▶ Text for analysis
Rightly, the IFS introduction to the review describes family as one of the most important aspects of life. Yet the UK Government and academic research community seem remarkably unconcerned that about one in six children—a significant proportion—is born into a household with no father present. This is a considerably higher proportion than in most of Europe and is heavily concentrated among those with less income and education. At least four in five of these children will live in a poor household while they are very young. Almost one-third of their mothers have no educational qualifications.
The Deaton review has promised to determine how living in fractured family settings affects economic, social, emotional and health outcomes for the children and adults involved, and the long-term ramifications. The panel has much existing work to draw from: since 2006 the Centre for Social Justice has been calling out the relationship between family breakdown and poverty and has had the courage to say that we can and must do something to try to prevent family breakdown.
The centre’s most recent research, which controlled for factors such as socioeconomic grade and ethnicity, found that those who experience family breakdown in their childhood or youth are more than twice as likely to experience homelessness, to be in trouble with the police or to spend time in prison. They are almost twice as likely to experience educational underachievement and not raise their own children with the other parent—in other words, repeating the cycle that their own parents went through. They are close to twice as likely to experience alcoholism, teen pregnancy and mental health issues, and 1.6 times as likely to be in debt and on benefits.
My Lords, the noble Lord, Lord Dubs, has helpfully defined what particular inequalities he is focusing on: income, wealth and living standards. It is well known that families with a disabled person are among the poorest in the UK. I am glad that the Government have now accepted the Social Metrics Commission’s definition, with its figure of 6.9 million people who are in families where a person has a disability. That person is more likely to be unemployed or in insecure employment and to have been hardest hit by austerity measures. The Equality and Human Rights Commission published a report last year which criticised how the benefits system operates for disabled people, particularly vulnerable claimants who have experienced difficulties with UC, PIP assessments and the benefits sanctions regime, which, it says, have had no tangible positive effect on moving disabled people closer to paid work.
As we have heard, the Government have dismissed the highly critical report of the UN special rapporteur by saying, roughly, “How dare he?” Yet disabled people told him repeatedly about benefit assessments that were,
“superficial, dismissive, and contradicted the advice of their doctor”.
The report goes on to say, tellingly:
“Those with disabilities are also highly vulnerable to cuts in local government services, particularly within social care, which has left them shouldering more of the costs of their care. This has driven many families with a person with a disability to breaking point”.

▶ Exercise requirements
Please answer these from the text on family breakdown and disability:
(a) About what proportion of children is born into a household with no father present?
(b) Since what year has the Centre for Social Justice been calling out the relationship between family breakdown and poverty?
(c) What figure is given for people who are in families where a person has a disability?

▶ Listed records
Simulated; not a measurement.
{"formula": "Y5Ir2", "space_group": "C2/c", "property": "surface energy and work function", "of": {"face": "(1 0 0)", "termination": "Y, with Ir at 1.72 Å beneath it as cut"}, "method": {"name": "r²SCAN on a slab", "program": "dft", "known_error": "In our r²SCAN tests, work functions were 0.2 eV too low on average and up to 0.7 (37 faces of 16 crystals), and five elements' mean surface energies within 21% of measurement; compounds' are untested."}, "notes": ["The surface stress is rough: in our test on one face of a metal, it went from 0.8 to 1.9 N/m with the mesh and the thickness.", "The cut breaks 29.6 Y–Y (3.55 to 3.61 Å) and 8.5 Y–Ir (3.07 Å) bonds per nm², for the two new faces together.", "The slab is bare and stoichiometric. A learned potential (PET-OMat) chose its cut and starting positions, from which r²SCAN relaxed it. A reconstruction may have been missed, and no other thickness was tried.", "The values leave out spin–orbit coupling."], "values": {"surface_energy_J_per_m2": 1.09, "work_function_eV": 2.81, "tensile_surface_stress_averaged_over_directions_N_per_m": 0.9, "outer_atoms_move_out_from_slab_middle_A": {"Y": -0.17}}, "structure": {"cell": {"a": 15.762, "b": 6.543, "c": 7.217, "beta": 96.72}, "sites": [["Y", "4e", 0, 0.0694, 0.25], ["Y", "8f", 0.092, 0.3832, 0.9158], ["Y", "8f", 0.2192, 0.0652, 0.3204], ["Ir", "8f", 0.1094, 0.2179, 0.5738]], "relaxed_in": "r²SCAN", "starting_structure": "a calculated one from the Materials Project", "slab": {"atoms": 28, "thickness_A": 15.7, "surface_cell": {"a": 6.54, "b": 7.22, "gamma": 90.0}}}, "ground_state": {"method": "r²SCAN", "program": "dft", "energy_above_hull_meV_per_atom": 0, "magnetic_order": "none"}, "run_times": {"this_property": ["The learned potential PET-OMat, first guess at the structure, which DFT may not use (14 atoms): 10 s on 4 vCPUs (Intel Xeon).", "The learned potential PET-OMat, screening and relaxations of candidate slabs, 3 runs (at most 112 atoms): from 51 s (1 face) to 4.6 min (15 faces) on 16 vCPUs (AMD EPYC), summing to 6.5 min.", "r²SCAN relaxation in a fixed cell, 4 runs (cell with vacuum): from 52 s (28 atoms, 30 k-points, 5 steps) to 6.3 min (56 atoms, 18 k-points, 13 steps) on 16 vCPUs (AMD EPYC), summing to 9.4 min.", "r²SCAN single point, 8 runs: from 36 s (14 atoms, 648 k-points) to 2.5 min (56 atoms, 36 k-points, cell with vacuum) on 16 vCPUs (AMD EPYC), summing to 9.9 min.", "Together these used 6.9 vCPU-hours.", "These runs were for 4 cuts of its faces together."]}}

* * *

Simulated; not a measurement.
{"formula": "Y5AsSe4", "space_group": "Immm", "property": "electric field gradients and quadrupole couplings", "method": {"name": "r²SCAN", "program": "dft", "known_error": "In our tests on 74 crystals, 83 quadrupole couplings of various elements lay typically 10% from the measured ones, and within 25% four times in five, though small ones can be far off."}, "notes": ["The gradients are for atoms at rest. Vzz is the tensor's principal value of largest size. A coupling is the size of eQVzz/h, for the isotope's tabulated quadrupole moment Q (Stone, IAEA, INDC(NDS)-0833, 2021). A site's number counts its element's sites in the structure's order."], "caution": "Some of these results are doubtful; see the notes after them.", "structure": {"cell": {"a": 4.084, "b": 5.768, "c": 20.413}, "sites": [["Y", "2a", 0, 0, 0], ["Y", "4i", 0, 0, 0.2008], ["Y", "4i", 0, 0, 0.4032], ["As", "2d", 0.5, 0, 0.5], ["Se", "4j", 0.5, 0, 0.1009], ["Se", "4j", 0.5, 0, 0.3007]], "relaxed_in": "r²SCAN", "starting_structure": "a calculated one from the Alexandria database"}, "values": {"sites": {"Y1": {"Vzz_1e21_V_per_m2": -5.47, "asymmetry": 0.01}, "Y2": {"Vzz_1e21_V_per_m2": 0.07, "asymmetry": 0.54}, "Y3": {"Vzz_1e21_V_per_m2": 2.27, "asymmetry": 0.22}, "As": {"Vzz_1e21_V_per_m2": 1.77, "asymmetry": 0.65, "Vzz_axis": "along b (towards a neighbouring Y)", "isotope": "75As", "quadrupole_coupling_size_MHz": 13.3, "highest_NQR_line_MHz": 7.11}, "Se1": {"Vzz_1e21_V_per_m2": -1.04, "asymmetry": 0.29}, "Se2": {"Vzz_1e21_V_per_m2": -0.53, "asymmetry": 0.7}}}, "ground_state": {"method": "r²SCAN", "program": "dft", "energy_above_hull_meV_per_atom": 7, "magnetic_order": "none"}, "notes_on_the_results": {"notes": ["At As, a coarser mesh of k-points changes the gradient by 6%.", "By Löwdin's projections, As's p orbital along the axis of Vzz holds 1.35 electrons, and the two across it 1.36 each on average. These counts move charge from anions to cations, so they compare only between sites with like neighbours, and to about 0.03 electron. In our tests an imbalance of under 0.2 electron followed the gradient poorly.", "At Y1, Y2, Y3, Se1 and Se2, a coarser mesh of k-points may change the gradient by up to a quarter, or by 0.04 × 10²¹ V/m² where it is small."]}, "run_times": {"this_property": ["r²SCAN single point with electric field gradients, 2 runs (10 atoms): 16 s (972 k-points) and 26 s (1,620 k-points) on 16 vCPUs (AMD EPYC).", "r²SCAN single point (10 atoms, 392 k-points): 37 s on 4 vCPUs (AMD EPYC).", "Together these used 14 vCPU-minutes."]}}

▶ Output for this exercise
(a) About one in six
(b) 2006
(c) 6.9 million